YOUR INSTRUCTIONS:
Using the text on arguments and misunderstandings, answer these questions briefly.
1. What is the first step said to be recognizing?
2. What do you see when you look in the mirror?
3. Once you have identified the feelings and the areas of your life involved, to what should you apologize?

I’m sorry that you’ve been experiencing this. When we have arguments and misunderstandings with someone important to us, it can be so frustrating and upsetting, and sometimes even seem hopeless.
Fortunately, this situation can be resolved when you know how to do this.
The first step is to recognize that these are reflections of arguments and misunderstandings within you. In other words, in some area or areas of your life, you haven’t been listening to your own internal guidance. You’ve kept yourself limited in your conception of what is possible for you to experience. You’ve focused on what makes you feel bad, and ignored, dismissed, or tuned out your own internal guidance. And you’ve essentially been in the wrong place and doing the wrong thing in some way in relation to what would actually lead you to the experience of life that you want.
First, ask yourself, “What have these arguments and misunderstandings made me think and feel?”
Perhaps they’ve made you feel misunderstood, not listened to, ignored, dismissed, tuned out, unimportant, like you’re causing conflict or like conflict can’t be avoided, like you can’t do anything right, like you’re walking on eggshells, worried, afraid, like you can’t speak, like you don’t have any control, etc.
If you pay attention to the details of the arguments and misunderstandings with this person, you can get a better idea of where your arguments and misunderstandings with yourself have existed. When you look in the mirror, you see an accurate reflection of yourself. So are the arguments and misunderstandings about your career? Money? Your health? Your living situation? Your romantic relationship? A friendship? Your family?
Once you identify what these arguments and misunderstandings have made you feel, and in regard to which areas of your life you’ve been making your own internal guidance feel this, apologize to your internal guidance for making it feel these ways, and let it know what you’d like to make it feel instead going forward. In other words, tell yourself what you’d ideally like to hear from this other person.
For example, you could say to yourself something like, “I’m sorry I’ve misunderstood you and turned our conversations into arguments. I’m sorry for not really listening to what you’ve been saying to me and trying to communicate to me. I realize I’ve made you feel like you’re not being listened to, like you’re not important to me, like you can’t do anything right and like you just cause issues by speaking up to me and even just by being yourself. I’m really sorry for this. I’m sorry for making you so afraid, for making you feel like you can’t speak and like you don’t have any control over your experience.”
And then you could say, “Going forward, I’d really like to make you feel like I’m listening to you—really listening to you. I want you to feel like I understand what you’re saying, and like I’m making the effort to understand because you’re so important to me. I want you to feel like you do everything right and make things better by being you and by speaking up to me. I want you to feel like I really want to hear what you have to say. I want you to feel like you’re safe, like you can speak, like you have control over your experience with me because I’m listening to everything you say to me and acting in accordance with this.”

EXCERPTED DATA:
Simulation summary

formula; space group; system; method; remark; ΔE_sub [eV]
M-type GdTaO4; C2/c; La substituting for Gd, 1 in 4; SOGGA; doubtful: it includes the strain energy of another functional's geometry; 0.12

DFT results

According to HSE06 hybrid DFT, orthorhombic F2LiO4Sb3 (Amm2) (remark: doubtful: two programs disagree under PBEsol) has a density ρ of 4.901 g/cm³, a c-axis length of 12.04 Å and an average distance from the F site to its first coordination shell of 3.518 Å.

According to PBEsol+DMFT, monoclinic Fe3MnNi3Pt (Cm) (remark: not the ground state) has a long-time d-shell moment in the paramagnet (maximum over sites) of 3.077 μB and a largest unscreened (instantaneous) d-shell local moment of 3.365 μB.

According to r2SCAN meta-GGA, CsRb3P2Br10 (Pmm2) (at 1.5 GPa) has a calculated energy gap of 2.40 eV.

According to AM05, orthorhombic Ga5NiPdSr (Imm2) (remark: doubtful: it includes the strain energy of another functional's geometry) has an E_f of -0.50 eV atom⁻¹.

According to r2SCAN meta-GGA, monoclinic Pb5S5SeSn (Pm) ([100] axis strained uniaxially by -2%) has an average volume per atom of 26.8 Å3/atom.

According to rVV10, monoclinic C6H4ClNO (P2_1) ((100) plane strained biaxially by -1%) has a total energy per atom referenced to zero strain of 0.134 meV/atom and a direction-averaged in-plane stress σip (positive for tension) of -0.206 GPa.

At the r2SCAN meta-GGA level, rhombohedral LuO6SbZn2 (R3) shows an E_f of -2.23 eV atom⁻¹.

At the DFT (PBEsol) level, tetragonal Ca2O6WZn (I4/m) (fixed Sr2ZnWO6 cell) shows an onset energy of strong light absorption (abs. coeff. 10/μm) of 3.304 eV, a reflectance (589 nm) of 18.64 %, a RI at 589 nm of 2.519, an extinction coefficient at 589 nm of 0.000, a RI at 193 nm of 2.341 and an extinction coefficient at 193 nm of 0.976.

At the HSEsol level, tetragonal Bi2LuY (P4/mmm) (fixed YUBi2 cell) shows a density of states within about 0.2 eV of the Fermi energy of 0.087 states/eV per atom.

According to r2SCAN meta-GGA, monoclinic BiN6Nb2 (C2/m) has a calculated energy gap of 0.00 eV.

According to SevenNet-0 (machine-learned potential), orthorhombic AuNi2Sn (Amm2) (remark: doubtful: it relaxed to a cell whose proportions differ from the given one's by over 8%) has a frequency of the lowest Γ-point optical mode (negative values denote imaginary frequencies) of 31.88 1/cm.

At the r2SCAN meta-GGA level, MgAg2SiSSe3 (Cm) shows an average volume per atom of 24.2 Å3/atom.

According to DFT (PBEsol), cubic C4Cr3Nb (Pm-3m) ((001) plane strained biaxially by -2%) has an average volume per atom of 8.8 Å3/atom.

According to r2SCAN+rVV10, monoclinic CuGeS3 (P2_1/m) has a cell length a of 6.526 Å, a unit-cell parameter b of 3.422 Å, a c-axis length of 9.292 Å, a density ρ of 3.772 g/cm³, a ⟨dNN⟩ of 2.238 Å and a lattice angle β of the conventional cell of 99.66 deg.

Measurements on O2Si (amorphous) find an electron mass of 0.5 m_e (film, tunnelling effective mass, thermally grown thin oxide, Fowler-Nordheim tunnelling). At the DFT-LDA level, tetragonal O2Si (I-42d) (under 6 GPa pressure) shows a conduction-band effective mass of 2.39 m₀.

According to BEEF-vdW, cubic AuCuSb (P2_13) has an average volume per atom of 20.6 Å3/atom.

RESPONSE:
1. That these are reflections of arguments and misunderstandings within you.
2. An accurate reflection of yourself.
3. Your internal guidance.